The danger is that things develop as they did in Syria, where, despite all the social movements and the unrest and the collective mobilization, of which there was an enormous amount in Syria, in the end, force and violence prevail. That's the danger. And that's in my view the greatest tragedy of the 21st century. This could happen, of course. What I can say is that, as in Syria, we saw these popular reactions on a big scale. The question is whether they can be strong enough – which in the end, they were not in Syria, despite all that they achieved – to push back this militarism and violence.

What about other countries in the European Union and Great Britain? Will this fuel the engine of anti-war movements or any kind of solidarity campaign, like the campaign that Bob Myers and his comrades started for the war in Bosnia?

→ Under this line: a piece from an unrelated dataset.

a shorted capacitor of polar (Pca21) Hf0.5Zr0.5O2 (001) between Mo(110) electrodes (8 cation planes thick, ordered alloy, bcc Mo strained to fit the film, abrupt single-domain model, polarization counted from cubic fluorite, with 1/6 O added for each outermost cation at its top interface, polarized toward the top interface) was studied in RPBE on r2SCAN+rVV10 geometries (remark: the same calculation in HSE06 missed its lab check), where its electron barrier (interface that the polarization points away from) equals 1.47 eV, its electron barrier (interface that the polarization points toward) equals 1.37 eV, its hole barrier (interface that the polarization points away from) equals 2.69 eV and its hole barrier (interface that the polarization points toward) equals 2.79 eV.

We've seen over the past week a big campaign by Western governments and institutions to put in to people's minds a sort of anti-Russian hysteria, a sort of mobilization of popular support by people who are many miles away from the war to say that it's all those horrible Russians. I think this is very dangerous and we should not think of anti-war solidarity on the government's terms. This is the Kremlin’s war, not a war by Russian people.

We should build solidarity on our terms. First of all, it means accepting all refugees. I'm sure you saw on the news, horrible scenes of the Black students, African students from Ukraine, blocked while trying to cross into Poland, while the white Ukrainians were accepted. Two categories of people were not accepted. One was Ukrainian men who are not permitted to leave Ukraine, because they are eligible for conscription. And the second are people from Africa, who are Black. The Polish authorities and others reacted in an absolutely racist manner. We have to accept all refugees.

Second, our opposition to war has to be genuinely internationalist. That would include support for the popular resistance in Ukraine. All these aspects of a solidarity movement – support for the popular resistance, whatever form it takes; support for refugees, unconditionally; and international solidarity with the anti-war movement in Russia – all these things, to my mind, are positive, because they developing a social response, a response from society and not just from government.